Skip to content

Memory Management Internals

TilekarOS uses a tiered memory management system, transitioning from raw physical memory allocation to virtual memory with recursive paging.

1. Physical Memory Manager (PMM)

The PMM tracks 4KB page frames in physical RAM using a bitmap.

  • Allocation: pmm_alloc_page_frame() finds the first free bit and returns the physical address.
  • Deallocation: pmm_free_page_frame(phys_addr) clears the bit.
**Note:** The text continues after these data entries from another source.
Calculated properties

r2SCAN+rVV10 predicts that a substrate-free HfO2 film 6 cation layers thick, cut parallel to the (110) plane of the tetragonal P42/nmc crystal (indexing cell 3.6 Å × 3.6 Å × 5.2 Å, O-to-NH substitution density of 1 per 26 Å² per side) (remark: not checked against measurements; the film left that phase as it relaxed, and what it became depends on the search) has a mean bond distance from surface O to its 4 nearest-neighbor cations of 2.22 Å and a ⟨q_Bader⟩ of surface O_4c of -1.35 e.
r2SCAN+rVV10 gives an unsupported 6-cation-layer (001) slab cleaved from ferroelectric o-Hf0.5Zr0.5O2 (Pca21) (each surface takes up 2 NH3 per 26 Å² cell, polar direction c, Hf and Zr ordered in alternate layers, face polarities refer to the film as cut) (remark: not checked against measurements; the film left that phase as it relaxed, and what it became depends on the search) a mean cation–O bond length for 4-coordinate O on the negatively polarized surface of 2.18 Å, a mean atoms-in-molecules (AIM) charge per O atom bonded to 4 cations at the negative (P−) polar face of -1.36 e, an average length of the bond from OH to its 1 coordinating metal ion at the negative polar termination of 2.09 Å and an average Bader charge qB of OH attached to 1 cation on the negatively polarised face of -0.70 e.
r2SCAN+rVV10 predicts that an unsupported 5-cation-layer (111) slab cleaved from ferroelectric o-ZrO2 (Pca21) (c as the polar axis, 2 surface oxygen exchanged one-for-one for NH on each side per 46 Å² cell) (remark: not checked against measurements) has a mean cation–O bond length for 4-coordinate O on the negatively polarized surface of 2.18 Å and a mean atoms-in-molecules (AIM) charge per O atom bonded to 4 cations at the negative (P−) polar face of -1.34 e.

Computed values

| crystal | space group | case | method | remark | E<sub>vac</sub> − E<sub>CBM</sub> [eV] | measured |
|---|---|---|---|---|---|---|
| MnScCsBr<sub>6</sub> (11-20) surface | P312 | thickness t = 13.6 Å | PBEsol | - | 3.90 | - |
| PtSiS | Pca21 | (100) surface, 8.6 Å film | PBEsol | - | 4.79 | - |
| GaAlSb2 | Pmn21 | (100) surface, 17.3 Å film | rev-vdW-DF2 | - | 4.09 | - |
| SrSbAsO<sub>6</sub> (11-20) surface | P312 | thickness t = 7.7 Å | HSE06 | - | 4.12 | - |
| bismuth triselenide (1 0 0) surface | P2<sub>1</sub>/m | thickness t = 14.4 Å | PBEsol | - | 4.61 | - |
| In<sub>2</sub>SiS<sub>3</sub> | P-1 | two-dimensional (2D) nanosheet, 1 layer thick | HISS | - | 2.54 | - |
| Ga<sub>2</sub>GeTe (1 1 0) surface | I-42d | thickness t = 8.4 Å | r²SCAN+rVV10 | - | 4.02 | - |
| barium metatantalate (11-20) surface | P-31m | thickness t = 10.7 Å | HSE06 | - | 2.54 | - |
| Ga2BAs2Sb | Imm2 | (100) surface, 3.9 Å film | PBEsol | - | 3.85 | - |
| barium titanium oxide (0 0 1) surface | C2/m | thickness t = 12.1 Å | HSE06 | - | 1.93 | BaTiO3 (phase not stated): electron affinity 3.82 eV (conduction band minimum relative to vacuum) |
| α-PbCl2-type manganese difluoride (0 0 1) surface | - | thickness t = 6.9 Å | PBEsol | not the ground state | 3.69 | - |
| samarium oxide fluoride (0 0 1) surface | Pnma | thickness t = 6.8 Å | r2SCAN | doubtful: the cell isn't fully relaxed | 4.41 | - |
| BiSr<sub>4</sub>Br<sub>5</sub> (0 1 0) surface | C2/m | thickness t = 9.2 Å | PBEsol | - | 2.92 | - |
| PoGa<sub>2</sub>Se<sub>4</sub> (1 0 1) surface | I4/m | thickness t = 9.7 Å | r2SCAN | - | 4.24 | - |
| rutile titania (1 1 0) surface | P4<sub>2</sub>/mnm | thickness t = 13.0 Å | r2SCAN | - | 5.27 | TiO2 (rutile, P42/mnm): electron affinity 4 eV (single crystal, vacuum-reduced n-type, derived using Au work function 4.9 eV, Au Schottky barrier height) |
| scheelite-type lutetium orthophosphate (0 0 1) surface | - | thickness t = 5.5 Å | PBEsol | - | 2.52 | - |
| K<sub>3</sub>BP<sub>2</sub> (1 1 0) surface | C2/c | thickness t = 6.2 Å | LDA | - | 1.88 | - |
| SnMgK<sub>2</sub>Te<sub>4</sub> (1 0 0) surface | I-42m | thickness t = 12.8 Å | PBEsol | - | 4.25 | - |
| IrRaNaH<sub>6</sub> (1 1 0) surface | F-43m | thickness t = 8.4 Å | HLE17 | doubtful: the cells may differ in a second way, such as a distortion that only some of them made, so their differences needn't come from the stated change | 1.93 | - |
| ScSe2 | C2/m | (001) surface, 20.9 Å film | HISS | - | 4.14 | - |
| PtSn<sub>2</sub>S<sub>6</sub> | C2/m | two-dimensional (2D) nanosheet, thickness of 2 layers | r²SCAN+D3(BJ) | - | 4.87 | - |
| AuCa<sub>2</sub>N (1 1 0) surface | Cmcm | thickness t = 6.8 Å | r2SCAN | - | 2.26 | - |
| AuScBaTe<sub>3</sub> (1 1 0) surface | Cmcm | thickness t = 4.2 Å | PBEsol | doubtful: the cells may differ in a second way, such as a distortion that only some of them made, so their differences needn't come from the stated change | 3.92 | - |
| CaCdPH | P63mc | (11-20) surface, 10.5 Å film | HSE06 | - | 2.61 | - |
| perovskite CoNaF<sub>3</sub> (1 0 0) surface | - | thickness t = 8.4 Å | r2SCAN | not the ground state | 3.86 | - |
| NbSeI (0 0 1) surface | F-43m | thickness t = 10.7 Å | r2SCAN | - | 4.39 | - |
| VCuK<sub>2</sub>Se<sub>4</sub> (1 0 0) surface | Fddd | thickness t = 6.9 Å | HISS | doubtful: the run may have ended in a false, metastable or unconverged electronic or spin state | 4.17 | - |
| ZnGdPO (11-20) surface | R-3m | thickness t = 5.8 Å | HSE06 | - | 2.66 | - |
| Sr<sub>2</sub>SbBr | - | film, in (001) orientation,, ≈10-Å-thick layer, film plane {100} in the underlying cubic frame, outermost Sb exchanged for As | WC | - | 2.47 | - |
| Zn<sub>2</sub>Cd<sub>2</sub>Se<sub>3</sub>Te (11-20) surface | R3m | thickness t = 6.3 Å | PBEsol | - | 3.96 | - |
| LiLa2NbO6 | P21/c | (010) surface, 8.6 Å film | HSE06 | - | 1.54 | - |
| NpSeO5 | - | N substituting for O (site 3 of 3) in a sheet, 10% N | LDA+U | doubtful | 5.36 | - |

2. Virtual Memory Manager (VMM) & Paging

TilekarOS implements 32-bit Paging with a Flat Memory Model.

Memory Map

  • 0x00000000 - 0xBFFFFFFF: User Space (3GB)
  • 0xC0000000 - 0xFFFFFFFF: Kernel Space (1GB, Higher-Half)

Recursive Paging

To modify page directories/tables while paging is enabled, we map the Page Directory into itself at the last entry (1023).

  • PD access: 0xFFFFF000
  • PT access: 0xFFC00000 - 0xFFFFEFFF

3. Kernel Heap (kmalloc)

TilekarOS provides a standard allocation interface using a doubly linked list of blocks.
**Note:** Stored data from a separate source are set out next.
calcium metaborate in #66 / HISS+SOC / V/N: 10 Å³ per atom [experiment: CaB2O4 (Pccn): volume 10.35 Å³/atom (diffraction)]
Co2Fe3 in #12 / DFT-r2SCAN / shortest Fe–neighbor distance in the first coordination shell: 2.444 angstrom / maximum distance from Fe to its first-shell neighbors: 2.482 angstrom
Y2RuNi in #123 / optB88-vdW / calculated band-gap energy: 0.0 eV
Mg2In2BrCl5 in #139 / GAM / electron band mass: 0.42 m0
Sr4ZnO5 in I4 / DFT (LDA) / calculated minimum direct energy gap: 2.548 eV
Ag2CdZrS4 in #121 / DFT-PBEsol / elastic stiffness c13: 57.59 GPa / elastic stiffness c33: 68.53 GPa / elastic stiffness c44: 11.04 GPa / VRH Poisson's ratio: 0.429 / vL (polycrystal): 3.983 km/s / vt (polycrystal): 1.404 km/s
Pb2HgSn3Se6 in #12, -3% uniaxial deformation along [010] / DFT-PBEsol (remark: without LO-TO splitting) / highest Γ-point phonon frequency: 149 cm^-1
SrGa2SiN4 in I-42m, on the lattice of CaGa2SiN4 / DFT-r2SCAN / calculated minimum direct energy gap: 2.265 eV
TaPd in P4/nmm / DFT-PBEsol / basal-plane ρe-ph at room temperature: 13.12 uOhm cm / ρph(300 K) along c: 24.64 uOhm cm / total EPC strength λ: 0.382 / mean free path of electrons at room temperature: 8.508 nm
CsRbCaBrI3 in #44 / DFT (LDA) / V/N: 42 Å³ per atom
CuPt-ordered GaAlAs2 in R3m, +1.5% biaxial strain in the (0001) plane / GFN1-xTB (tight binding) / elastic strain energy: 3.768 meV/atom / avg. in-plane stress (+ = tension): 1.728 GPa
Pb5ZnSe6 in #12 / DFT-HSE06 / V/N: 28 Å³ per atom
InGaAlAs3 in Cm / EV93 / orientationally averaged effective hole mass (harmonic average): 0.178 m0
CaMgZnAl in #216 / DFT-HSE06 / K0: 43 GPa
SrLaAg2Si2 in #164 / DFT-r2SCAN / E_f: -0.5 eV atom⁻¹
CsH2N in #11 / HSEsol / calculated band-gap energy: 3.2 eV
AlIn2Te2S2 in #8 / HISS / V/N: 25 Å³ per atom
Al3InPAsSb2 in #8 / DFT-PBEsol / vL (polycrystal): 4.805 km/s / vt (polycrystal): 2.655 km/s / Debye temperature from elastic constants: 295.8 K
Pd3AgCu2 in #164, strained +3.6% in shear between [11-20] and [0001] / DFT-HSE06 / near-Fermi-level density of states (DOS, window half-width ≈ 0.2 eV): 0.317 states/eV per atom / elastic strain energy: 2.482 meV/atom / shearing stress (τ): 1.584 GPa
CdMg5S5Se in #156 / DFT-PBEsol / electron band mass: 0.24 m0
AlGa2B6 in #166 / PET-MAD-S 1.6 (machine-learned potential) / V/N: 9 Å³ per atom
Sr3VPO8 in #160, at a pressure of 5 GPa / DFT-PBEsol / lowest Γ-point phonon frequency excluding acoustic modes (imaginary reported as negative): -54.48 cm^-1
ZrPb2S3Se3 in #156 / DFT-r2SCAN (remark: doubtful: it includes the strain energy of another functional's geometry) / E_f: -0.6 eV atom⁻¹
SrCa2MgO4 in #65 / DFT-PBEsol / electron band mass: 0.59 m0
YAlN2 in #156, uniaxial [1-100] strain of +3%, laterally clamped / DFT-PBEsol / calculated band-gap energy: 1.7 eV
K2PtS2 in #36, at a pressure of 1 GPa / DFT-HSE06 / calculated band-gap energy: 2.5 eV
vanadium diantimonide in #140, -2% (110) biaxial strain / PET-OMat-S (machine-learned potential) / lowest Γ-point phonon frequency excluding acoustic modes (imaginary reported as negative): 101.7 cm^-1
Nb3Mo5 in #229 / LDA (VWN) / near-Fermi-level density of states (DOS, window half-width ≈ 0.2 eV): 0.511 states/eV per atom
Y4In3GaSe2 in #6, uniaxial [010] strain of +2.4%, laterally clamped / DFT-HSE06 / calculated band-gap energy: 0.0 eV
calcium thioaluminate in #166, strained +1.5% in shear between [1-100] and [0001] / rVV10 (remark: without LO-TO splitting) / highest Γ-point phonon frequency: 567 cm^-1
MgYLu2O in #123, using the MgYSc2O cell parameters / MS-PBEl / near-Fermi-level density of states (DOS, window half-width ≈ 0.2 eV): 0.521 states/eV per atom
Ti4ZrMo3C4 in R3m / BEEF-vdW / E_f: -0.4 eV atom⁻¹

First-principles data

Calculations on extra H atom at an interstitial site near the amorphous SiO2/amorphous InGaZnO4 interface (on the a-SiO2 side, 0.6 Å from interface 2, bonds: 1 O at charge +1, 1 Si at charge -1, Fermi level at the valence band maximum of a-InGaZnO4, chemical potential from H2 molecules) with HSE06 (remark: one site in one model; not checked against measurements) yield a formation energy, charge state +1 of -3.08 eV.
[HSE] ferroelectric orthorhombic HfO₂, O vacancy next to an O vacancy (VO–VO), in its lowest form at each charge (remark: the supercell may bias an open shell's anisotropy; not checked against measurements): dΔE_f/dε for (001) in-plane biaxial strain (positive in tension), q = +1, εF = 0 at the VBM = 33 meV/%, formation energy change per unit tensile strain under [100] uniaxial stress, q = +1, EF at the valence band maximum = 10 meV/%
Computed values

compound & space group & functional & remark & enthalpy of mixing ΔH_mix from the C2 end members HgGa₂Se₂Te₂ and HgAl₂Se₂Te₂ [meV atom⁻¹] \\
\hline
HgAlGaSe2Te2 & C2 & GAM & doubtful: it includes the strain energy of another functional's geometry & -0.753 \\
Hg2AlGa3Se4Te4 & C2 & GAM & doubtful: it includes the strain energy of another functional's geometry & 0.218 \\
GaAl₃Hg₂Se₄Te₄ & C2 & GAM & doubtful: it includes the strain energy of another functional's geometry & -0.120 \\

Initialization (kmalloc_init)

The heap is initialized during kernel startup with a call to kmalloc_init(initial_size). It sets the base of the heap at the KERNEL_MALLOC virtual address (defined in local_config.h).

Allocation Strategy

  • First-Fit: The allocator searches from the head for the first free block large enough for the request.
  • 8-Byte Alignment: All allocations are automatically aligned to 8-byte boundaries to satisfy CPU requirements and improve performance.
  • Block Splitting: If a block is significantly larger than requested, it is split into two to reduce internal fragmentation.
  • Heap Extension (heap_sbrk): If no suitable block is found, heap_sbrk is called. This function:
    1. Calculates how many new 4KB physical pages are needed.
    2. Allocates them via the PMM.
    3. Maps them into the virtual address space using the VMM.
    4. Extends the linked list of blocks.

Deallocation (kfree)

  • Coalescing: When a block is freed, the allocator automatically merges it with any adjacent free blocks (previous or next) to combat external fragmentation.

Thread Safety

Both kmalloc and kfree are wrapped in interrupt_save() and interrupt_restore() calls. This ensures that memory allocation is atomic and safe even if an interrupt occurs (e.g., a timer interrupt triggering a context switch) during the process.

API

  • kmalloc(size): Allocates size bytes. Returns a pointer to the payload.
  • kfree(ptr): Frees the block starting at ptr.
  • kcalloc(n, size): Allocates n * size bytes and clears the memory to zero.
  • krealloc(ptr, size): Resizes an allocation. If the new size is smaller, it may return the same pointer. If larger, it allocates a new block and copies the data.